What’s Needed to Avoid Being Reactive

Have you ever had those days, weeks, months, or even years, where so much is going on in your life that you feel like you’re just reacting to everything as it happens?    You know how it goes.  Something comes up, it commands your attention so you work on it until the next urgent thing comes up, at which point you stop working on what you were previously working on and focus on this new task, without any sort of plan or method to prioritizing or completing it.  Whew!  It’s draining just thinking about it!  Perhaps you feel like that at home, at work, or at school.  (Maybe you feel like that in all 3 places!)

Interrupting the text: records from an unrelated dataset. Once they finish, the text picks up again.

Crystal, Symmetry, Case, Functional, Result
WCuAl(0001) surface, "P3112, No. 151", thickness t = 10.6 Å, DFT (PBEsol), work function 4.6 eV
EuFCl, P4/nmm, "(100) surface, 8.0 Å film", HSE06 hybrid DFT, ionization potential 3.7 eV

lutetium scandate (LuScO3) in No. 185
functional: r2SCAN meta-GGA
κL along the highest-κ direction at 300 K (r2SCAN, BTE): 9.50 W/m-K
r2SCAN gain in phonon thermal conductivity at 300 K with all elements monoisotopic: 0.47 %

SnAl2Te in No. 122
functional: r2SCAN+rVV10
κL along the highest-κ direction at 300 K (r2SCAN, BTE): 19.24 W/m-K
gain in phonon thermal conductivity at 300 K on removing isotope scattering (r2SCAN with a dispersion correction): 6.05 %

In2Sc4O9 in No. 165
functional: r2SCAN+rVV10
κL along the highest-κ direction at 300 K (r2SCAN, BTE): 10.70 W/m-K

monocalcium aluminate (CaAl2O4) in No. 11
functional: r2SCAN meta-GGA
κL along the highest-κ direction at 300 K (r2SCAN, BTE): 21.60 W/m-K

Simulation summary

[r2SCAN+rVV10] triclinic C16H12BrNO5S (P-1): field gradient Vzz (N) = -10.1 ×10²¹ V/m², field gradient's asymmetry (N) = 0.10, quadrupole coupling size (N) = 4.98 MHz, highest NQR line (N) = 3.86 MHz, field gradient Vzz (S) = 6.26 ×10²¹ V/m², field gradient's asymmetry (S) = 0.11
[r2SCAN] Ni2RhZn3 (Cmmm): interband ε2 (3 eV) = 8.4, interband ε2 (5 eV) = 9.3
[r2SCAN+rVV10] triclinic C18H13Br3N2O (P-1): energy above hull = 307 meV/atom, cohesive energy = 5.04 eV/atom, density = 2.02 g/cm³
[r2SCAN+U shifted to the HSE06 gap] triclinic Fe1 O12 V4 (P1): refractive index at long wavelengths = 2.13, electronic permittivity = 4.52, refractive index at 589 nm = 2.23, birefringence at long wavelengths = 0.179, birefringence at 589 nm = 0.231, onset of direct absorption at 1 per μm = 2.85 eV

the gas-phase dissociative electron attachment e⁻ + Al(hfac) → Al + hfac⁻, hfac: hexafluoroacetylacetonato by B2GP-PLYP-D3(BJ)//ωB97X-D3(BJ) (remark: not checked against measurements) => thermodynamic energy threshold E_thr at 0 K 1.25 eV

Regardless where it happens, this cycle of reacting to the last task that comes in places our focus on other people’s agenda and causes our days to be filled focusing on someone else’s priorities.

I’ve been experiencing this during the last few weeks at work and have been thinking about the causes and solutions to avoid staying in this crazy cycle.  In my case it seems that the reason for getting in this cycle is not primarily due to an increase in workload or requests, but rather my lack of prioritizing or having systems in place to handle this workload.

It’s easy to handle a couple of tasks without a system or prioritization process.  Anyone can do that.  It’s when the volume of requests starts to climb that we need the structure of good systems and direction of clear priorities.  Systems tell us how requests will be handled, and priorities tell us what we should be spending our time on.  Without systems and priorities, we lack the necessary tools to help us navigate and process our requests.  How can we expect to cause something to happen if we lack the tools to do so?

Are you feeling overwhelmed at work, school, or home with multiple requests and tasks?  What areas of your life would benefit from having systems and priorities in place to guide you?  Once you identify these areas, spend some time developing the systems and priorities necessary to help you become more effective.  If you need assistance in this area, I recommend reading Work the System by Sam Carpenter and Getting Things Done by David Allen.  Both of these books are excellent and provide great ideas that you can implement immediately.

Even if you’re currently busy and overwhelmed by requests and tasks, take some time to develop the systems you need to handle them. It will be an investment in your productivity and well-being.